Haydn’s melancholy theme and the various moods that unfolded in the variations were informative for Goode’s reading of “Les Adieux,” exquisitely played in parts, focused on the dramatic succession of moods, but was not always executed with the classical transparency of the earlier pieces.
f“In the Mists,” which is enjoying something of a vogue these days, presents a challenge of concentration. The executant has to remain deeply absorbed in the music and its moods and atmosphere throughout. I had the impression that Mr. Goode, while he maintained this through the first movement, relaxed his concentration in the later movements, letting the magic evaporate.
The Chopin group was for me the least successful part of the program. While the inner voices and harmonic support were audible, they were still somewhat awash in Mr. Goode’s excessive pedaling. But then I’ll admit to being a stickler for clarity in Chopin.

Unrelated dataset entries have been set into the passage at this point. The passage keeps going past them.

Calculated properties

Ca10(AsO4)6(O2) (space group No. 1) / HSE06 hybrid DFT / calculated smallest direct gap: 4.28 eV / calculated energy gap including spin-orbit interaction: 4.26 eV
Ca2ScAlO5 (space group No. 62) / HSE06 hybrid DFT / calculated smallest direct gap: 5.20 eV / theoretical density: 3.37 g cm⁻³ / formation energy ΔE_cp relative to the most competing phases: 21 meV/atom
Cs3Ta2As4O12Cl (space group No. 147) / HSE06 hybrid DFT / calculated smallest direct gap: 4.77 eV / calculated energy gap including spin-orbit interaction: 4.35 eV
Ca(N3)2 (space group No. 70) / HSE06 hybrid DFT / calculated smallest direct gap: 4.77 eV
RuSeS (space group No. 31) / HSE06 hybrid DFT / calculated smallest direct gap: 2.09 eV / calculated energy gap including spin-orbit interaction: 1.51 eV
LiSb3O8 (space group No. 71) / HSE06 hybrid DFT / calculated smallest direct gap: 2.36 eV / calculated energy gap including spin-orbit interaction: 2.37 eV / theoretical density: 6.23 g cm⁻³ / formation energy ΔE_cp relative to the most competing phases: 34 meV/atom
CuAl3PN5 (space group C2221) / r2SCAN meta-GGA / calculated smallest direct gap: 2.31 eV
Ta2O4(CO3) (space group No. 10) / r2SCAN meta-GGA / calculated smallest direct gap: 3.31 eV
WC run on Zr₅Ge₃ in P6₃/mcm, ε_[0001] = +2%, uniaxial finished: density of states within about 0.4 eV of the Fermi level = 0.548 states/eV per atom
PBE run on HfVN₂ in P4/mmm (remark: not the ground state) finished: net moment = 0.38 μB per atom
Computed values

* WIr [P4/mmm, tetragonal]: PBEsol bulk resistivity at room temperature 7 μΩ cm
* CoNi2Si6 [P-3m1, trigonal]: r2SCAN bulk resistivity at room temperature 6 μΩ cm
* ZrNiSi2 [P4/nmm], on the lattice of TiNiSi2: r2SCAN bulk resistivity at room temperature 17 μΩ cm
* LuIr2 [Fd-3m]: PBEsol bulk resistivity at room temperature 74 μΩ cm
* RuIr2 [Cmcm]: r2SCAN bulk resistivity at room temperature 11 μΩ cm
* bct In: PBEsol bulk resistivity at room temperature 7 μΩ cm [lab value: resistivity = 8.37 μΩ cm (293 K, handbook value)]
* Hf2IrPtCu2Al2 [P-4m2, tetragonal]: PBEsol bulk resistivity at room temperature 95 μΩ cm
* Hf2InC MAX phase, at a pressure of 4 GPa: PBEsol bulk resistivity at room temperature 11 μΩ cm [lab value: Hf2InC (211 MAX phase, P63/mmc) at ambient pressure: resistivity = 55 μΩ cm (300 K)]
* YZrB4 [Immm, orthorhombic]: r2SCAN bulk resistivity at room temperature 9 μΩ cm
* Pt4AuCuSn2 [Amm2, orthorhombic], using the Ni4AuCuSn2 cell parameters: PBEsol bulk resistivity at room temperature 10 μΩ cm
* Y2CoGa3 [Cm, monoclinic]: PBEsol bulk resistivity at room temperature 62 μΩ cm
* HfZrMoAu [P4mm, tetragonal]: r2SCAN bulk resistivity at room temperature 26 μΩ cm
* PtAu2Zn [P4mm, tetragonal]: r2SCAN bulk resistivity at room temperature 5 μΩ cm
* AgLaCuGa2 [I-4m2], on the lattice of MgLaCuGa2: PBEsol bulk resistivity at room temperature 36 μΩ cm
* RhCu [Amm2, orthorhombic]: r2SCAN bulk resistivity at room temperature 34 μΩ cm
* Sc2N [R-3m, rhombohedral]: PBEsol bulk resistivity at room temperature 37 μΩ cm
* IrRh2 [P-3m1, trigonal]: r2SCAN bulk resistivity at room temperature 5 μΩ cm
* TaTiWMo [P4mm, tetragonal]: PBEsol bulk resistivity at room temperature 14 μΩ cm
* Ti3Rh [Cmcm, orthorhombic]: r2SCAN bulk resistivity at room temperature 44 μΩ cm
* L21 LuCu2In: PBEsol bulk resistivity at room temperature 14 μΩ cm
* Mg4Rh3Ir [R-3m]: r2SCAN bulk resistivity at room temperature 5 μΩ cm
* ZrIr2Ga [P4/mmm, tetragonal]: r2SCAN bulk resistivity at room temperature 11 μΩ cm
* ZrTa2SiC2 [P63mc]: r2SCAN bulk resistivity at room temperature 20 μΩ cm
* Ti2TaCu6 [P6/mmm, hexagonal]: r2SCAN bulk resistivity at room temperature 19 μΩ cm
δ′-niobium nitride by r²SCAN-L -> density of states within about 0.2 eV of the Fermi energy 0.193 states/eV per atom, average vF 4.228 10⁵ m/s
Co2Ag3 [R-3m] by HSE06 (remark: doubtful: it relaxed to a cell whose proportions differ from the given one's by over 8%) -> density of states within about 0.2 eV of the Fermi energy 0.273 states/eV per atom, spin polarization P close to the Fermi level -14.07 %, maximum local spin moment 1.984 Bohr magnetons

92Y, Sun, Oct 21, 2018, 3 pm
Angela Hewitt
Bach, The Well-Tempered Clavier Book II (BWV 870-BWV 893)
Angela Hewitt’s traversal of Bach’s keyboard works have consistently marked the high point of the musical year for me. With total concentration and deep devotion to Bach, she has explored the varied territory of his oeuvre at the highest level. For a writer, I’ve found this rather intimidating. I feel her extraordinary achievement deserves a tome, but perhaps a few words can do it justice just as well. There are other pianists doing superb work in Bach on modern instruments, but Angela Hewitt’s depth of study, preparation, and absolute concentration put her in a category by herself.
At one time, Ms. Hewitt’s adoption of the sumptuous Fazioli concert grand for Bach seemed something of a curiosity to me, but the instrument provides clarity as well as fullness of tone. As I’ve lived with the sound in her recitals at 92Y, it’s struck me that she uses the Fazioli’s mutually sympathetic, but distinct registers as if it were a chamber organ. The piano’s exceptional legato enhances this aspect of the instrument and the way she plays it. This fall, however, a Fazioli was not available, and Ms. Hewitt turned to Yamaha for a substitute. This is also a superb instrument, but one entirely different in character. The fullness, natural legato, and graduated voices of the Fazioli are not in its design, which leans to a traditional piano sound of a brighter, more percussive sound. Rather than go against the grain, Hewitt gave a thoroughly pianistic reading of the Second Book of the Well-Tempered Clavier. This actually worked rather well for the music, since Bach was introducing some more dance-like, galant elements into the preludes and fugues at this point in his life. What was astonishing was her ability to alter the basic concept of her performance for the circumstances, making only minimal if any sacrifices in her projection of the music’s depths. And the dance-like qualities of Bach’s music in all genres has been one of her specialities. The recital proved as mesmerizing as ever. Brava to all concerned, including Bonnie Barrett and her team at Yamaha in New York, who saved the day.